## YOUR TASKS
1. Answer these from the passage on Greenewald's FOIA requests:
(a) How many pages long was the fax Greenewald sent in May?
(b) According to the CIA employee, why were the missing pages never meant to be included?
(c) What is Greenewald's record for arguing for a document's release, and what was that document?
2. From the passage on Greenewald's FOIA requests, list every remark in quotation marks that is attributed to Greenewald with "said" or "he said."

## GIVEN PASSAGE
*** Begin section ***
In May, he compiled and sent a 97-page fax as final proof that the documents were not included in the original FOIA, and finally, his work paid off. Sort of.

The CIA employee he was speaking to (again, unwilling to share his name, according to Greenewald) told him that he was right, the 4,358 pages were missing. “At that time, the story changed,” said Greenewald. The employee told Greenewald that those pages were actually never meant to be included in the first place, because they dealt with “behavioral modification,” and not MKUltra, Greenewald told me.

“Whether or not that ties into MKUltra and mind control, which I believe it does, the CIA claims it does not,” said Greenewald. His only option was to file a new FOIA for the missing pages. After being denied a waiver for the fees, he sought out crowdfunding help.

He’s not the only one. A quick search on GoFundMe brought up dozens of campaigns for FOIA crowdsourcing related to requests made to all levels of government. Greenewald said this is only his second time resorting to crowdfunding for the Black Vault, out of the 9,000 he estimated he’s sent over his lifetime. “And that doesn’t count the follow-ups,” he said.

“It’s the best feeling in the world to go to your mailbox and see in there a declassified document that no one in the general public has ever seen before,” said Greenewald, when I asked him what motivates him to keep FOIA-ing. In some cases, the battle can last over a decade—his record is 14-and-a-half years of arguing for a World War II-era document on weapons to be released. Even if the documents don’t reveal a massive cover-up or other government misdeeds, he said, what’s important is our ability to access them.

“We shouldn’t be afraid to ask questions,” he said.
*** End section ***
## RECORDS PROVIDED
*** Begin section ***
Computed values

Within HSE06, MnAg$_{3}$TlSe$_{4}$ in P-43m is found to have a theoretical energy gap of 0.00 eV.
Within r2SCAN, Ag6Sn5 in C2/c is found to have a N(E$_{F}$) including spin-orbit coupling of 0.36 per eV per atom.
CsLiBeI4 in P21/m was studied in r2SCAN+rVV10, where its main component V$_{zz}$ of the EFG tensor at Cs equals -1.76 ×10²¹ V/m², its asymmetry parameter of the electric field gradient at Cs equals 0.29, its Cs quadrupolar coupling constant C$_{Q}$ (absolute value) equals 0.146 MHz, its highest pure quadrupole resonance frequency of cesium equals 0.031 MHz, its main component V$_{zz}$ of the EFG tensor at Li equals -0.084 ×10²¹ V/m² and its asymmetry parameter of the electric field gradient at Li equals 0.76.
Within r2SCAN shifted to the HSE06 gap, BiBS$_{3}$O$_{12}$ in C2/c is found to have a long-wavelength index of refraction of 1.69, a high-frequency dielectric constant ε$_{∞}$ of 2.84, an index of refraction n for 589 nm light of 1.70, a long-wavelength birefringence of 0.029, a birefringence at 589 nm of 0.030 and an Abbe number (ν$_{d}$) of 55.
Within r2SCAN, Al$_{2}$Ga$_{2}$Ni$_{3}$ in R-3m is found to have an Al quadrupolar coupling constant C$_{Q}$ (absolute value) of 6.70 MHz and a highest pure quadrupole resonance frequency of aluminum of 2.01 MHz.
Within r2SCAN, filled skutterudite Pt$_{4}$BaGe$_{12}$ is found to have an interband imaginary permittivity ε″ at 3 eV of 19 and an interband imaginary permittivity ε″ at 5 eV of 7.7.
Within r2SCAN, Al$_{2}$W$_{3}$GeSi$_{3}$ in C2 is found to have an E$_{form}$ of -0.19 eV/atom.
Within r2SCAN, AlGa$_{2}$Y$_{3}$ in Pnma is found to have a NN Ga–Al separation of 2.58 angstrom, a NN Y–Al separation of 2.98 angstrom and a NN Y–Ga separation of 2.98 angstrom.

Calculated properties

Q: What does DFT-r2SCAN give for Mg3WP3 (Cmcm, No. 63)?
A: The electronic density of states near the Fermi level (within about 0.4 eV) is 0.281 states/eV per atom.

Task: estimate the DFT-r2SCAN result for AgZn2AlS3O (Cm, No. 8) (remark: doubtful).
Answer: hole effective mass (harmonic mean over directions) 0.990 mₑ

Task: estimate the DFT-PBEsol result for La4Fe2Zn2BC (I4/mmm, No. 139).
Answer: V/N 20.8 Å³/atom

Task: estimate the DFT-r2SCAN result for ordered Hf0.5Ti0.5GeO4 (I-4, No. 82).
Answer: volumetric mass density 6.987 g/cm3, average nearest-neighbor distance 1.820 Å, unit cell dimension a 4.776 Å, unit cell dimension c 10.41 Å and mean Ti-site bond distance (CN = 8) 2.120 Å

Q: What does DFT-PBEsol give for ordered AlAs0.8Sb0.2 (I-4m2, No. 119)?
A: The incompressibility is 68 GPa.

Q: What does PBEsol+D3(BJ) give for Sr3SSe2 (P-3m1, No. 164) (at 2 GPa)?
A: The V/N is 26.7 Å³/atom.

Q: What does DFT-r2SCAN give for CsAuO2 (C2/m) (remark: doubtful: two programs disagree under PBEsol)?
A: The electron effective mass is 1.55 mₑ.

Q: What does mBEEF give for YScInN3 (Imm2, No. 44) (remark: doubtful)?
A: The hole effective mass (harmonic mean over directions) is 0.638 mₑ.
formula, symmetry, case, theory, result
PdNiSi₂, P2₁/m, biaxially strained by +4.5% in the (001) plane, r2SCAN, DOS near EF (about ±0.2 eV) 0.284 states/eV per atom
vanadium monoarsenide, P6₃/mmc, -, WC, DOS near EF (about ±0.2 eV) 0.730 states/eV per atom
TiMoN₂, R3̄m, at p = 3 GPa, r2SCAN, DOS near EF (about ±0.2 eV) 0.504 states/eV per atom; Fermi velocity averaged over the Fermi surface 5.562 10⁵ m/s
ZrIr₃Si₃Ge, Pm, -, PW91, DOS near EF (about ±0.2 eV) 0.317 states/eV per atom
Sr₂HfRuO₆, P4/mmm, -, PBE, DOS near EF (about ±0.2 eV) 0.242 states/eV per atom; spin polarization near the Fermi level -60.43 %; largest atomic spin magnetic moment 1.380 μB
Fe₂Co₃MnNi₂, Pmmm, -, rVV10, DOS near EF (about ±0.2 eV) 1.085 states/eV per atom; spin polarization near the Fermi level -3.10 %; largest atomic spin magnetic moment 2.768 μB
ZrTi₃Si₄, Pm, biaxially strained by +2.4% in the (100) plane, PBE, DOS near EF (about ±0.2 eV) 0.322 states/eV per atom; strain energy per atom 16.06 meV atom⁻¹; average of the two in-plane principal stresses (tension taken as positive) 6.532 GPa
ZrVSiGe, Pmm2, -, PW91, DOS near EF (about ±0.2 eV) 0.853 states/eV per atom; Fermi velocity averaged over the Fermi surface 3.056 10⁵ m/s
Sc₃CoC₄, Immm, -, optB88-vdW, DOS near EF (about ±0.2 eV) 0.374 states/eV per atom
HfTi₃N₂, Amm2, +1% uniaxial strain parallel to [010], SCAN, DOS near EF (about ±0.2 eV) 0.445 states/eV per atom
Ag₅Ge₂, R3̄m, biaxially strained by -1% in the (101̄0) plane, RPBE, DOS near EF (about ±0.2 eV) 0.312 states/eV per atom
Li₂Ba₂Cd₃Sn₃, Cm, biaxially strained by -2.25% in the (100) plane, PBEsol, DOS near EF (about ±0.2 eV) 0.493 states/eV per atom
PdCr₂RuP₄, P3̄m1, -, PBEsol, DOS near EF (about ±0.2 eV) 0.570 states/eV per atom
PbGeSe₃, R3m, same cell size and shape as PbSiSe₃, rev-vdW-DF2, DOS near EF (about ±0.2 eV) 0.319 states/eV per atom
TaW₂MoP₄, Amm2, -, PW91, DOS near EF (about ±0.2 eV) 0.389 states/eV per atom
LaFeSi, P4/nmm, at p = 15 GPa, PBEsol, DOS near EF (about ±0.2 eV) 0.796 states/eV per atom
*** End section ***
## ANSWER LIST
1.
(a) 97 pages.
(b) They dealt with "behavioral modification" and not MKUltra.
(c) 14-and-a-half years, for a World War II-era document on weapons.

2.
- "At that time, the story changed."
- "Whether or not that ties into MKUltra and mind control, which I believe it does, the CIA claims it does not."
- "And that doesn't count the follow-ups."
- "It's the best feeling in the world to go to your mailbox and see in there a declassified document that no one in the general public has ever seen before."
- "We shouldn't be afraid to ask questions."